30 JEWELS 2013 Edition
CB Industrial Product Holding
Robust Contract Flows
•Proxy to the plantation sector, but shielded from CPO price volatilities. Even in low CPO price periods, ongoing capex spending by plantation companies, in preparation for the upcoming maturity of their estates, will drive CBIP’s short-term earnings growth.
•The Group’s new zero discharge mill and the recently proposed acquisition of the Vickers Hoskins boiler factory will help to expand its market reach even further and ensure medium-term growth.
•Trading at undemanding valuations of 9-9.5x P/E for FY13FFY14F, at a significant discount to the plantation sector’s 17x-19x.
CBIP manufactures and markets its patented palm oil mills and related products. It is also involved in retrofitting special vehicles and cultivation of palm oil plantations. CBIP has Tax Pioneer status for its modipalm mill operations, which expires in 2015. It is currently awaiting patent approval for its new Zero Discharge Modipalm Oil Mill technology which, if obtained, will result in the Company being granted a new Tax Pioneer status, thus extending its tax-free status for another 10 years past 2015.
Growing orderbook. CBIP’s unbilled orderbook for its oil mill engineering division has been growing and stood at MYR389.5m at end-March (vs MYR329m at end-Dec 2012). Contracts secured in 1HFY13 alone, amounting to MYR300m, have already surpassed the whole of FY12’s MYR280m. Additionally, management expects to be able to secure additional MYR150m-MYR200m worth of jobs in 2HFY13, based on its ongoing negotiations.
In 2HFY12, CBIP expanded its modipalm factory capacity and now has the capacity to produce about 16-18 palm oil mills per year. This is a significant improvement from its previous capacity of 10-12 palm oil mills a year. With this expanded capacity, CBIP should not have any problem meeting the robust demand for its products, which it continues to see.
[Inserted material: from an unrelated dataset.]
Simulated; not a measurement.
{"formula": "Ca4LaAg5", "space_group": "P4/mmm", "property": "relaxed structure and formation energy", "method": {"name": "r²SCAN", "program": "dft", "known_error": "On alloys and other crystals with few anions or none in our tests, it missed measured formation enthalpies by 0.05 eV per atom and volumes by 1.5% on average. Its competing phases and elements may have used any of our builds. Put on one zero, their energies agreed within 0.13 meV per atom in nine of ten, but about one magnetic run in fifty ended in another state."}, "notes": ["A learned potential took the relaxation's first steps, and DFT finished it. No distortion of lower symmetry was looked for, except any that an order of spins or orbitals brings, so the crystal may be unstable against one.", "The hull is built from a list of measured and predicted phases of these elements, in the same method. Most of those were relaxed by a learned potential and then loosely by DFT, which in a few left the potential's cell as it was.", "In our tests the cohesive energies of 22 transition metals missed by 0.4 eV per atom on average, and a compound carries its elements' errors in proportion.", "The states at the Fermi level are averaged over about 0.1 eV.", "A label such as Ca1 counts that element's sites, in the structure's order.", "The formation energy is relative to fcc Ca, double hcp La and fcc Ag.", "Our list of phases has no other structure of this formula, so none was compared."], "structure": {"cell": {"a": 3.69, "c": 18.767}, "sites": [["Ca", "2g", 0, 0, 0.2048], ["Ca", "2g", 0, 0, 0.4021], ["La", "1a", 0, 0, 0], ["Ag", "1d", 0.5, 0.5, 0.5], ["Ag", "2h", 0.5, 0.5, 0.1054], ["Ag", "2h", 0.5, 0.5, 0.3041]], "relaxed_in": "r²SCAN", "before_relaxation": {"source": "a calculated one from the Alexandria database", "space_group": "P4/mmm", "cell": {"a": 3.747, "c": 18.59}, "sites": [["Ca", "2g", 0, 0, 0.2042], ["Ca", "2g", 0, 0, 0.4021], ["La", "1a", 0, 0, 0], ["Ag", "1d", 0.5, 0.5, 0.5], ["Ag", "2h", 0.5, 0.5, 0.1043], ["Ag", "2h", 0.5, 0.5, 0.3039]]}}, "values": {"formation_energy_eV_per_atom": -0.275, "energy_above_hull_meV_per_atom": 30, "cohesive_energy_eV_per_atom": 2.94, "band_gap_eV": 0.0, "states_at_fermi_level_per_eV_per_atom": 0.8, "unenhanced_sommerfeld_coefficient_mJ_per_K2_per_mol_of_atoms": 1.89, "density_g_per_cm3": 5.45, "volume_Å3_per_atom": 25.55, "magnetic_order": "none", "dimensions_of_bonding": 3, "is_polar": false, "nearest_neighbours_Å": {"Ca–Ag": 3.19, "La–Ag": 3.27}, "neighbours": {"Ca1": "8 Ag at 3.21 Å and 5 Ca (4 at 3.69 and 1 at 3.70 Å)", "Ca2": "8 Ag at 3.19 Å and 6 Ca (1 at 3.68, 4 at 3.69 and 1 at 3.70 Å)", "La": "8 Ag at 3.27 Å and 4 La at 3.69 Å", "Ag1": "8 Ca at 3.19 Å and 6 Ag (2 at 3.68 and 4 at 3.69 Å)", "Ag2": "4 Ca at 3.21 Å, 4 La at 3.27 Å and 5 Ag (4 at 3.69 and 1 at 3.73 Å)", "Ag3": "8 Ca (4 at 3.19 and 4 at 3.21 Å) and 6 Ag (1 at 3.68, 4 at 3.69 and 1 at 3.73 Å)"}, "shortest_distances_of_other_pairs_Å": {"Ca–La": 3.84}, "lowest_mixture_of_other_formulas": [{"formula": "CaAg", "space_group": "Pnma", "share_of_atoms": 0.6, "formation_energy_eV_per_atom": -0.308, "structure_is_by_analogy": true}, {"formula": "CaLaAg2", "space_group": "Fm-3m", "share_of_atoms": 0.4, "formation_energy_eV_per_atom": -0.302, "structure_is_from": "the Materials Project"}], "energy_above_that_mixture_meV_per_atom": 30}, "notes_on_the_results": {"notes": ["The CaAg in the mixture lies 2 meV per atom below a measured form, which is in space group Cmcm (COD 1509163).", "No lower state came from starting with parallel spins."]}, "run_times": {"relaxation_and_ground_state": ["The learned potential PET-MAD, first guess at the structure, which DFT may not use (10 atoms): 10 s on 4 vCPUs (AMD EPYC).", "r²SCAN single point, 5 runs (10 atoms): from 11 s (128 k-points, light settings) to 22 s (507 k-points) on 4 vCPUs (AMD EPYC), summing to 89 s.", "r²SCAN relaxation (10 atoms, 144 k-points, 5 steps): 29 s on 4 vCPUs (AMD EPYC).", "r²SCAN relaxation (10 atoms, 507 k-points, 6 steps): 24 s on 16 vCPUs (AMD EPYC).", "r²SCAN single point with band energies (10 atoms, 256 k-points, bands at 102 k-points): 14 s on 16 vCPUs (AMD EPYC).", "Together these used 19 vCPU-minutes."]}}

Strong potential to further grow market share. CBIP’s potential to grow its market share is enormous, as mature oil palm acreage in Indonesia is projected to increase by 400,000 ha this year alone, which will need to be serviced by some additional 40-50 mills. In addition, based on the existing matured oil palm area of 14.2m ha, there are an estimated 1,400 palm oil mills in existence, which will need replacing every 20 years. As such, CBIP should have no problem in expanding its global oil mill manufacturing market share from the estimated 15%-20% currently.
Other subdivisions have promising prospects. CBIP’s recent proposal to acquire boiler competitor, Vickers Hoskins (M) SB’s (VHSB) factories and land (10 acres) in Kapar, Selangor, for MYR36m will enable the Company to manufacture 60 boilers per year (from 20 previously), This will enable CBIP to not only produce boilers for its existing modipalm mill customers, but also expand its market reach to other industries that require boilers, such as the power and oil and gas (O&G) industries. We have not yet imputed any additional revenues from this acquisition into our forecasts, given the uncertainty over the length of the transition period required. However, as an indication, we understand that the boiler division recorded a net profit (ex-EI) of MYR5m-MYR6m in FY12. Assuming that this profit was obtained from manufacturing 20 boilers, a tripling of capacity to 60 boilers a year could mean profits of MYR15m-MYR18m a year from the Company’s boiler operations. This could potentially add an additional 11%-14% per annum to its net profit. Besides boilers, CBIP’s special purpose vehicle sub-division is also growing, with orderbook at MYR301m at beginning of July (up from MYR100m at end-FY12).
Company Report Card
Latest results. CBIP’s 1QFY13 core net profit was in line with our and consensus FY13 estimates. It accounted for 20%-22% of FY13 forecast, which we consider this to be in line as 1Q is typically the weakest quarter for CBIP, given the timing of its progress bills to its customers. We expect stronger profits to come in 3Q and 4Q.
Balance sheet / Cashflow. As at end-1QFY13, CBIP had net cash of MYR66.8m. We expect it to remain in the net cash position for the next few years.
ROE. We expect ROE to remain stable at 15%-20% over the next few years.
Management. Led by co-founder and managing director Mr Lim Chai Beng. He had been the driving force behind CBIP’s growth and is responsible for the Company’s overall management, strategic plans and policies. He also has vast experience in the engineering industry.
Dividend. CBIP’s dividend policy is to pay out at least 30% of its net profit annually. Based on this assumption, annual net dividend yield should be at a decent 3%-4%.
Our forecasts are fairly conservative as we have only projected CBIP to grow its oil mill engineering revenue by 5%-10% per year, vs management’s target of 10%-20%, from FY14 onwards. Even at conservative assumptions, valuations are undemanding at 9-9.5x P/E for FY13F-FY14F. As such, we reiterate our BUY recommendation on the stock with a SOP-based TP of MYR3.50. Our SOP valuation is based on an 11x CY14 P/E for its oil mill engineering division and an 8x CY14 P/E for its plantation division.